> [TASK GOAL]
Starting at the first line, reproduce the listing below in full, exactly as given.

> [PROVIDED MATERIAL]
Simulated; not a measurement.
{"formula": "C9H17NO4", "space_group": "P2_1", "property": "band gap", "method": {"name": "HSE06, without phonons or spin–orbit coupling, but for the values that name the coupling", "program": "dft", "known_error": "In our tests on crystals of molecules or rare-gas atoms, HSE06's gap was 2 to 4.6 eV narrower than our G₀W₀'s and 3.8 narrower than one measured band gap, though 0.3 above one edge of absorption."}, "notes": ["Coordinates of k are in the reciprocal axes of the conventional cell."], "structure": {"cell": {"a": 6.91, "b": 6.718, "c": 10.799, "beta": 108.49}, "sites": [["C", "2a", 0.0069, 0, 0.1744], ["C", "2a", 0.0433, 0.7057, 0.8896], ["C", "2a", 0.101, 0.3138, 0.6631], ["C", "2a", 0.1752, 0.341, 0.5455], ["C", "2a", 0.1947, 0.8007, 0.8274], ["C", "2a", 0.2627, 0.6211, 0.7638], ["C", "2a", 0.3496, 0.6588, 0.6534], ["C", "2a", 0.3617, 0.9151, 0.9279], ["C", "2a", 0.3687, 0.4655, 0.5833], ["H", "2a", 0.0444, 0.7335, 0.3658], ["H", "2a", 0.0748, 0.3828, 0.8931], ["H", "2a", 0.1162, 0.6898, 0.9948], ["H", "2a", 0.0585, 0.4195, 0.4678], ["H", "2a", 0.0932, 0.2969, 0.1272], ["H", "2a", 0.1038, 0.1153, 0.415], ["H", "2a", 0.1129, 0.9028, 0.749], ["H", "2a", 0.1697, 0.9658, 0.2073], ["H", "2a", 0.2143, 0.2256, 0.7376], ["H", "2a", 0.2488, 0.7612, 0.5823], ["H", "2a", 0.2903, 1.0265, 0.9738], ["H", "2a", 0.3747, 0.5331, 0.84], ["H", "2a", 0.4453, 0.8113, 1.0048], ["H", "2a", 0.4276, 0.3302, 0.3626], ["H", "2a", 0.4656, 0.4274, 0.1828], ["H", "2a", 0.4916, 0.3763, 0.6504], ["H", "2a", 0.447, 0.0705, 0.5114], ["O", "2a", 0.2151, 0.1527, 0.4986], ["O", "2a", 0.4158, 0.5091, 0.4671], ["O", "2a", 0.4533, 0.2458, 0.2942], ["O", "2a", 0.4954, 1.0205, 0.875], ["N", "2a", 0.0709, 0.5086, 0.7138]], "relaxed_in": "r²SCAN+rVV10", "starting_structure": "a measured one from the Crystallography Open Database"}, "values": {"band_gap_eV": 6.81, "gap_type": "direct", "valence_top_at": "zone-boundary point k = (0.5, 0, −0.5)", "conduction_bottom_at": "zone-boundary point k = (0.5, 0, −0.5)", "least_direct_gap_eV": 6.81, "band_gap_with_spin_orbit_eV": 6.81}, "ground_state": {"method": "r²SCAN+rVV10", "program": "dft", "energy_above_hull_meV_per_atom": 156, "band_gap_eV": 5.6, "magnetic_order": "none"}, "notes_on_the_results": {"notes": ["Spin–orbit coupling doesn't change the gap in r²SCAN on this structure, and so is taken not to change HSE06's.", "The remaining notes are on the crystal's structure and ground state.", "Its volume ends 7% smaller than in the measured structure from which it began. The calculation leaves out thermal and zero-point expansion."]}, "run_times": {"this_property": ["HSE06 single point with band energies (62 atoms, 12 k-points, bands at 6 k-points): 31 s on 16 vCPUs (Intel Xeon).", "r²SCAN single point, 2 runs (62 atoms): 7 s (24 k-points) and 16 s (90 k-points) on 16 vCPUs (AMD EPYC).", "r²SCAN single point with band energies, 2 runs (62 atoms, 24 k-points): 12 s (bands at 25 k-points) and 26 s (bands at 75 k-points) on 16 vCPUs (AMD EPYC).", "r²SCAN+SOC single point with band energies (62 atoms, 24 k-points, with a search for the band edges over many further k-points): 97 s on 16 vCPUs (AMD EPYC).", "Together these used 50 vCPU-minutes.", "Of these, the runs added for a study of the band edges with spin–orbit coupling (methods run: r²SCAN, r²SCAN+SOC) used 42 vCPU-minutes.", "A calculation may also rest on runs that weren't added for it."]}}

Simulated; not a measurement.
{"formula": "Zr2RhIr", "space_group": "Cmcm", "property": "Mössbauer parameters", "of": {"nucleus": "193Ir"}, "method": {"name": "r²SCAN", "program": "our DFT code", "known_error": "In our tests its isomer shifts missed 7 measured ones by 0.12 mm/s on average, of a range of 2.5, but none was in an alloy."}, "notes": ["The parameters are for atoms at rest. They are calculated with harder PAW data than usual. Velocities are for the γ ray of 73 keV. The splitting has the sign of eQVzz, for the ground level's tabulated quadrupole moment Q of +751 mb (Stone, IAEA, INDC(NDS)-0833, 2021).", "The isomer shift is against Ir metal, from the density at the nucleus by a straight line that is fitted to the measured shifts of 7 sites. So few sites make the known error itself unsure, and five of them are complex ions, which we calculated in salts of our own choice. We have compared this nucleus's splitting with measurement in only one oxide, where they agreed.", "Spin–orbit coupling is left out, which can move the gradients at and beside Ir. In our tests it moved some heavy elements' by next to nothing, and Bi's in Bi₂Se₃ by over half.", "In our repeats, our DFT code's and VASP's largest splittings of this nucleus differed by over a quarter in 8 of 34 crystals."], "values": {"sites": {"Ir": {"isomer_shift_mm_per_s": 2.45}}}, "structure": {"cell": {"a": 3.42, "b": 19.809, "c": 4.31}, "sites": [["Zr", "4c", 0, 0.0617, 0.25], ["Zr", "4c", 0, 0.8042, 0.25], ["Rh", "4c", 0, 0.4443, 0.25], ["Ir", "4c", 0, 0.6676, 0.25]], "relaxed_in": "r²SCAN", "starting_structure": "a calculated one from the Open Quantum Materials Database"}, "ground_state": {"method": "r²SCAN", "program": "our DFT code", "energy_above_hull_meV_per_atom": 0, "magnetic_order": "none"}, "notes_on_the_results": {"notes": ["By Löwdin's projections, Ir's d orbitals hold 8.03 electrons, and dxy + dx²−y² − (dxz + dyz)/2 − dz² is −0.05, with z along the axis of Vzz. These counts move charge from anions to cations, so they compare only between sites with like neighbours, and to about 0.03 electron. A positive imbalance makes Vzz more positive, but uneven p orbitals, which aren't counted, often outweigh it."]}, "run_times": {"this_property": ["Our DFT code, r²SCAN single point with electric field gradients, 2 runs (8 atoms, 800 eV cutoff): 34 s (1,280 k-points) and 77 s (2,750 k-points) on 16 vCPUs (AMD EPYC).", "Our DFT code, r²SCAN single point (8 atoms, 640 k-points): 36 s on 4 vCPUs (AMD EPYC).", "Together these used 32 vCPU-minutes."]}}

> [RESPONSE TO THE EXERCISE]
Simulated; not a measurement.
{"formula": "C9H17NO4", "space_group": "P2_1", "property": "band gap", "method": {"name": "HSE06, without phonons or spin–orbit coupling, but for the values that name the coupling", "program": "dft", "known_error": "In our tests on crystals of molecules or rare-gas atoms, HSE06's gap was 2 to 4.6 eV narrower than our G₀W₀'s and 3.8 narrower than one measured band gap, though 0.3 above one edge of absorption."}, "notes": ["Coordinates of k are in the reciprocal axes of the conventional cell."], "structure": {"cell": {"a": 6.91, "b": 6.718, "c": 10.799, "beta": 108.49}, "sites": [["C", "2a", 0.0069, 0, 0.1744], ["C", "2a", 0.0433, 0.7057, 0.8896], ["C", "2a", 0.101, 0.3138, 0.6631], ["C", "2a", 0.1752, 0.341, 0.5455], ["C", "2a", 0.1947, 0.8007, 0.8274], ["C", "2a", 0.2627, 0.6211, 0.7638], ["C", "2a", 0.3496, 0.6588, 0.6534], ["C", "2a", 0.3617, 0.9151, 0.9279], ["C", "2a", 0.3687, 0.4655, 0.5833], ["H", "2a", 0.0444, 0.7335, 0.3658], ["H", "2a", 0.0748, 0.3828, 0.8931], ["H", "2a", 0.1162, 0.6898, 0.9948], ["H", "2a", 0.0585, 0.4195, 0.4678], ["H", "2a", 0.0932, 0.2969, 0.1272], ["H", "2a", 0.1038, 0.1153, 0.415], ["H", "2a", 0.1129, 0.9028, 0.749], ["H", "2a", 0.1697, 0.9658, 0.2073], ["H", "2a", 0.2143, 0.2256, 0.7376], ["H", "2a", 0.2488, 0.7612, 0.5823], ["H", "2a", 0.2903, 1.0265, 0.9738], ["H", "2a", 0.3747, 0.5331, 0.84], ["H", "2a", 0.4453, 0.8113, 1.0048], ["H", "2a", 0.4276, 0.3302, 0.3626], ["H", "2a", 0.4656, 0.4274, 0.1828], ["H", "2a", 0.4916, 0.3763, 0.6504], ["H", "2a", 0.447, 0.0705, 0.5114], ["O", "2a", 0.2151, 0.1527, 0.4986], ["O", "2a", 0.4158, 0.5091, 0.4671], ["O", "2a", 0.4533, 0.2458, 0.2942], ["O", "2a", 0.4954, 1.0205, 0.875], ["N", "2a", 0.0709, 0.5086, 0.7138]], "relaxed_in": "r²SCAN+rVV10", "starting_structure": "a measured one from the Crystallography Open Database"}, "values": {"band_gap_eV": 6.81, "gap_type": "direct", "valence_top_at": "zone-boundary point k = (0.5, 0, −0.5)", "conduction_bottom_at": "zone-boundary point k = (0.5, 0, −0.5)", "least_direct_gap_eV": 6.81, "band_gap_with_spin_orbit_eV": 6.81}, "ground_state": {"method": "r²SCAN+rVV10", "program": "dft", "energy_above_hull_meV_per_atom": 156, "band_gap_eV": 5.6, "magnetic_order": "none"}, "notes_on_the_results": {"notes": ["Spin–orbit coupling doesn't change the gap in r²SCAN on this structure, and so is taken not to change HSE06's.", "The remaining notes are on the crystal's structure and ground state.", "Its volume ends 7% smaller than in the measured structure from which it began. The calculation leaves out thermal and zero-point expansion."]}, "run_times": {"this_property": ["HSE06 single point with band energies (62 atoms, 12 k-points, bands at 6 k-points): 31 s on 16 vCPUs (Intel Xeon).", "r²SCAN single point, 2 runs (62 atoms): 7 s (24 k-points) and 16 s (90 k-points) on 16 vCPUs (AMD EPYC).", "r²SCAN single point with band energies, 2 runs (62 atoms, 24 k-points): 12 s (bands at 25 k-points) and 26 s (bands at 75 k-points) on 16 vCPUs (AMD EPYC).", "r²SCAN+SOC single point with band energies (62 atoms, 24 k-points, with a search for the band edges over many further k-points): 97 s on 16 vCPUs (AMD EPYC).", "Together these used 50 vCPU-minutes.", "Of these, the runs added for a study of the band edges with spin–orbit coupling (methods run: r²SCAN, r²SCAN+SOC) used 42 vCPU-minutes.", "A calculation may also rest on runs that weren't added for it."]}}

Simulated; not a measurement.
{"formula": "Zr2RhIr", "space_group": "Cmcm", "property": "Mössbauer parameters", "of": {"nucleus": "193Ir"}, "method": {"name": "r²SCAN", "program": "our DFT code", "known_error": "In our tests its isomer shifts missed 7 measured ones by 0.12 mm/s on average, of a range of 2.5, but none was in an alloy."}, "notes": ["The parameters are for atoms at rest. They are calculated with harder PAW data than usual. Velocities are for the γ ray of 73 keV. The splitting has the sign of eQVzz, for the ground level's tabulated quadrupole moment Q of +751 mb (Stone, IAEA, INDC(NDS)-0833, 2021).", "The isomer shift is against Ir metal, from the density at the nucleus by a straight line that is fitted to the measured shifts of 7 sites. So few sites make the known error itself unsure, and five of them are complex ions, which we calculated in salts of our own choice. We have compared this nucleus's splitting with measurement in only one oxide, where they agreed.", "Spin–orbit coupling is left out, which can move the gradients at and beside Ir. In our tests it moved some heavy elements' by next to nothing, and Bi's in Bi₂Se₃ by over half.", "In our repeats, our DFT code's and VASP's largest splittings of this nucleus differed by over a quarter in 8 of 34 crystals."], "values": {"sites": {"Ir": {"isomer_shift_mm_per_s": 2.45}}}, "structure": {"cell": {"a": 3.42, "b": 19.809, "c": 4.31}, "sites": [["Zr", "4c", 0, 0.0617, 0.25], ["Zr", "4c", 0, 0.8042, 0.25], ["Rh", "4c", 0, 0.4443, 0.25], ["Ir", "4c", 0, 0.6676, 0.25]], "relaxed_in": "r²SCAN", "starting_structure": "a calculated one from the Open Quantum Materials Database"}, "ground_state": {"method": "r²SCAN", "program": "our DFT code", "energy_above_hull_meV_per_atom": 0, "magnetic_order": "none"}, "notes_on_the_results": {"notes": ["By Löwdin's projections, Ir's d orbitals hold 8.03 electrons, and dxy + dx²−y² − (dxz + dyz)/2 − dz² is −0.05, with z along the axis of Vzz. These counts move charge from anions to cations, so they compare only between sites with like neighbours, and to about 0.03 electron. A positive imbalance makes Vzz more positive, but uneven p orbitals, which aren't counted, often outweigh it."]}, "run_times": {"this_property": ["Our DFT code, r²SCAN single point with electric field gradients, 2 runs (8 atoms, 800 eV cutoff): 34 s (1,280 k-points) and 77 s (2,750 k-points) on 16 vCPUs (AMD EPYC).", "Our DFT code, r²SCAN single point (8 atoms, 640 k-points): 36 s on 4 vCPUs (AMD EPYC).", "Together these used 32 vCPU-minutes."]}}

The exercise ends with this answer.